Now I think a pass mark might be earnt for something not much more detailed than "We took two cans, buried one in the garden and left a control in the cupboard. After 10 weeks they looked like this “…”.
But Cam wanted to be more creative and I thought that was something to be encouraged. So we have designed an experiment using various household chemical agents.
water
salt
sodium bicarbonate
vinegar
sodium hydroxide
garden soil
bleach
detergent
washing powder
plus control
We have also have a second treatment of scratching another set to test if this accelerates the process. We’ve sealed them in plastic bags, and are observing them for the next couple of months.
Now given the limitations of the family’s kitchen equipment this is much more bucket than quantitative chemistry. We’ve tried to have the solutions around 0.1M but they could vary by an order of magnitude.
OK so in 10 weeks time we’ll have about 2 dozen cans in varying stages of rust.
What semi-quantitative test could be done to approximately rank them? We can possibly get permission to use the school science lab.

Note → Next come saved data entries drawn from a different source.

With optB86b-vdW, we obtain for GaPb₇Sn (P312, no. 149) (remark: doubtful) a Pb₇Sn₂–Pb₇Ga₂ mixing energy (P3̄1m endmembers as reference) of -9.002 meV atom⁻¹.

Computed values

| Crystal | Symmetry | Case | experiment | Theory | Remark | Result |
|---|---|---|---|---|---|---|
| TiHfGe2O8 | P2 | neutral vacancy on the O sublattice (site 3 of 4), relative to the pure elements, supercell of 24 atoms | - | SCAN+rVV10 | doubtful: it includes the strain energy of another functional's geometry | formation enthalpy 4.5 eV |
| Si4Ge3Sn | Cmm2 | neutral vacancy on the Si sublattice (next to 2 Ge and 2 Si), relative to the pure elements, supercell of 32 atoms | - | DFT-r2SCAN | - | formation enthalpy 2.8 eV |
| Mo2BiCuO8 | P1 | neutral interstitial Bi, supercell size: 36 atoms | - | PBEsol+U | - | net spin magnetization integrated over the cell 1.001 μ_B; largest local spin magnetic moment μ_spin 0.885 μ_B |
| SrCuSb | P63/mmc | (11-20) surface, 6.7 Å film | - | DFT-HSE06 | doubtful: it includes the strain energy of another functional's geometry | specific surface energy 0.8 J/m2 |
| fluorite-type In2Au | - | Ag replacing In, 6.25% Ag-doped | - | DFT-PBEsol | - | density of states within about 0.4 eV of the Fermi energy 0.341 states/eV per atom |
| HgI2 | - | ultrathin sheet | - | BEEF-vdW | - | VBM depth below vacuum 6.7 eV |
| rhombohedral TaBiBa2O6 | - | Rh replacing Ta, 1 in every 4 substituted | TaBiBa2O6 (R-3): band gap 3.2 eV (film, 40 nm, optical absorption) | DD-r2SCANH | - | calculated widest band gap in the vicinity of the Fermi level 0.951 eV; calculated ε(lowest unoccupied) − ε(highest occupied) 0.791 eV; net spin magnetization integrated over the cell 2 μ_B; largest local spin magnetic moment μ_spin 1.213 μ_B |
| NiBa2P | R3m | neutral Ni-on-P antisite, supercell size: 28 atoms | - | DFT-PBEsol | - | density of states within about 0.4 eV of the Fermi energy 0.682 states/eV per atom |
| Mg8SiSn3 | - | (111) film, about 12 Å thick, with Hg for the outermost Mg | - | DFT-PBEsol | - | WF 4.3 eV |
| In4ZnP4S | R3m | - | - | DFT-r2SCAN | - | CBM effective mass 0.10 m₀ |
| Ge8SSe3Te4 | Pm | neutral S-on-Ge antisite (site 4 of 8), relative to the pure elements, supercell of 32 atoms | - | rVV10 | - | formation enthalpy 0.9 eV |
| Hf4ZrSSe9 | P3m1 | neutral H interstitial, 45-atom cell | - | HSE06+D3(BJ) | doubtful: the moment doesn't fit the electron count, so bands are partly filled on this k-mesh | calculated widest band gap in the vicinity of the Fermi level 0.780 eV; calculated ε(lowest unoccupied) − ε(highest occupied) 0.000 eV; net spin magnetization integrated over the cell 0.500 μ_B; largest local spin magnetic moment μ_spin 0.135 μ_B |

Simulation summary

La2Cu2O5 (Pbam), +1.6% biaxial strain in the (100) plane, other dimensions held
functional: HSE06
DOS near E_F (about ±0.4 eV): 0.174 states/eV per atom
E_strained − E_unstrained: 5.307 meV/atom
mean in-plane stress σ_∥ (positive = tensile): 4.145 GPa

Ga₂Al₄As₃N₃ (P3m1)
functional: TASK
DOS near E_F (about ±0.4 eV): 0.038 states/eV per atom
DFT results

IrCo2Ni (P-6m2), (11-20) surface, 5.2 Å film
functional: HSE03
magnetic moment per atom: 1.5 μ_B/atom

monoclinic Cu2Ir7Y2La (C2/m, #12), Lu substituting for Y, 1 in every 6 substituted
functional: PET-OMAD-S (machine-learned potential)
substitution energy E_sub: 0.4 eV

tetragonal Al5Ni2Ti(1 0 0) surface (I4/mmm, #139), thickness t = 9.8 Å
functional: GGA-PBEsol
electronic density of states near the Fermi level (within about 0.2 eV): 0.481 states/eV per atom

monoclinic Pt3CaP (Pm, #6)
functional: HSE
electronic density of states near the Fermi level (within about 0.4 eV): 0.382 states/eV per atom

hexagonal NbS2 (P-6m2, #187), two-dimensional crystal, layer count 3
functional: vdW-DF-C09
work function φ: 6.1 eV

monoclinic Pb2AgClBr4 (C2/m, #12), In substituting for Pb, 1 in every 6 substituted
functional: LAK
total magnetization of the cell: 1 Bohr magnetons
maximum local spin moment: 0.357 Bohr magnetons

cubic CuSbF6 (Fm-3m, #225), P substituting for Sb, 1 in every 4 substituted
functional: PET-OMat-S (machine-learned potential)
substitution energy E_sub: -1.2 eV

orthorhombic SiS2 (Ibam, #72), Bi substituting for Si, 1 in every 16 substituted
functional: optB86b-vdW
calculated maximum gap around the Fermi energy: 2.295 eV
calculated E_gap (HOMO-LUMO): 0.156 eV

La2RuSi (R3m), (11-20) surface, 8.4 Å film
functional: r²SCAN
electronic density of states near the Fermi level (within about 0.2 eV): 1.054 states/eV per atom

orthorhombic CuKS (Cmcm, #63)
functional: r²SCAN
V/N: 21 Å^3/atom

monoclinic Al3Cu6Eu2Ba (C2/m, #12)
functional: PET-OMat-S (machine-learned potential)
formation energy from the elements: -0.2 eV per atom

monoclinic PtTiZr2S8 (P2/m, #10)
functional: MACE-MPA-0+D3(BJ) (machine-learned potential)
V/N: 20 Å^3/atom

hexagonal RhIrTa (P63/mmc, #194)
functional: r²SCAN
electronic density of states near the Fermi level (within about 0.4 eV): 0.609 states/eV per atom

orthorhombic ordered Mg0.125Cd0.875Te (Fmm2, #42)
functional: r²SCAN
length of lattice vector a: 9.258 Å
unit-cell edge length b: 18.51 Å
unit-cell parameter c: 13.09 Å

RbAgS3 (C2/c)
functional: TASK
orientationally averaged effective hole mass (harmonic average): 3.515 m_e

rhombohedral Zr2Al4C5 (R-3m, #166), In substituting for Al (site 2 of 2), 25% In doping
functional: DFT-LDA
electronic density of states near the Fermi level (within about 0.4 eV): 0.152 states/eV per atom

rhombohedral NiO (R-3m, #166)
functional: GGA-PBEsol
maximum local spin moment: 1.307 Bohr magnetons
experimental value: ordered moment = 2 μB (rhombohedral, for Ni, neutron diffraction)

cubic HgLiRbKF6 (F-43m, #216)
functional: GGA-PBEsol
remark: doubtful: the cell and its end members may not have kept one structure
energy of mixing ΔE_mix (reference states: Rb2LiHgF6 and K2LiHgF6, both in space group Fm-3m): 1.020 meV atom⁻¹

monoclinic NiFeSe4(0 0 1) surface (P21/c, #14), thickness t = 11.5 Å
functional: BEEF-vdW
remark: doubtful
work function φ: 5.0 eV

tetragonal TiZnBaSe4(1 0 0) surface (P4/nbm, #125), thickness t = 4.1 Å
functional: r2SCAN+D3(BJ)
calculated band gap Eg: 2.2 eV

tetragonal Zn2Cu2La (I4/mmm, #139), neutral Zn-on-La antisite, 25 atoms/cell
functional: r2SCAN+D3(BJ)
electronic density of states near the Fermi level (within about 0.4 eV): 0.532 states/eV per atom

monoclinic Ga2Zn3Ag2(1 0 0) surface (C2/m, #12), thickness t = 17.3 Å
functional: GGA-PBEsol
work function φ: 4.4 eV

trigonal Al3CuNiPt (P3m1, #156), neutral Cu-on-Pt antisite, 36-atom simulation cell, with respect to the elemental phases
functional: r2SCAN+SOC
energy of formation: 1.8 eV

cubic Ga4Al3MnCo8 (Pm-3m, #221)
functional: SevenNet-0 (machine-learned potential)
formation energy from the elements: -0.4 eV per atom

I was thinking something using chromography or light diffusion.
If you can be sure not to lose any rust that falls off the cans, or to pick up too many foreign substances like water or whatever, you could get a good quantitative measure by just weighing the cans before and after. Rust is just oxygen bonding with the iron, after all, and that adds weight.
Very true, but in the time-frame that differential is likely to be measured in micrograms, and may well be less than the variance in weight of the cans themselves.
What every well appointed kitchen really needs is a mass spectrograph!
Why would any of these be better than estimating the percentage surface area that apears rusty?
<scientific pontification>
You’re starting with cans in solutions, where the solutions have a wide uncertainty. Trying to rank the cans with a precise, quantitive test is misleading, IMO, because you could wind up ranking the can in solution X as “rustier” than the one in solutions Y based on a small difference in the measurement result.
It would be better, think, to “match” the precision of your measurement method to the overall test. In this case, because you’ve got only one of each sample and a large uncertainty in the solution percentage, grouping the results into “unrusted,” “lightly rusted,” and “heavily rusted” (with some approximate definition in terms of percentage of coverage) would be a more valid method than an individual numerical ranking.
Now, the scratched v. unscratched (where presumably you have the same solution in each) could be a place where higher precision is justified, but I would expect additional rusting to be confined to the area right around the scratch.
</scientific pontification>
Have you thought about doing a comparison between cans sealed in bags as you have, and cans exposed to air? Of course the bags will have some air in (unless you vac-packed them) but there is a limited supply of oxygen available which imo would limit the amount/rate of oxidation after a certain point.
I understand that this could be viewed as taking it a bit too far but to some minds you could have already crossed that line!
Good luck, may your offspring’s inquisitivity (sp? real word?) never fade.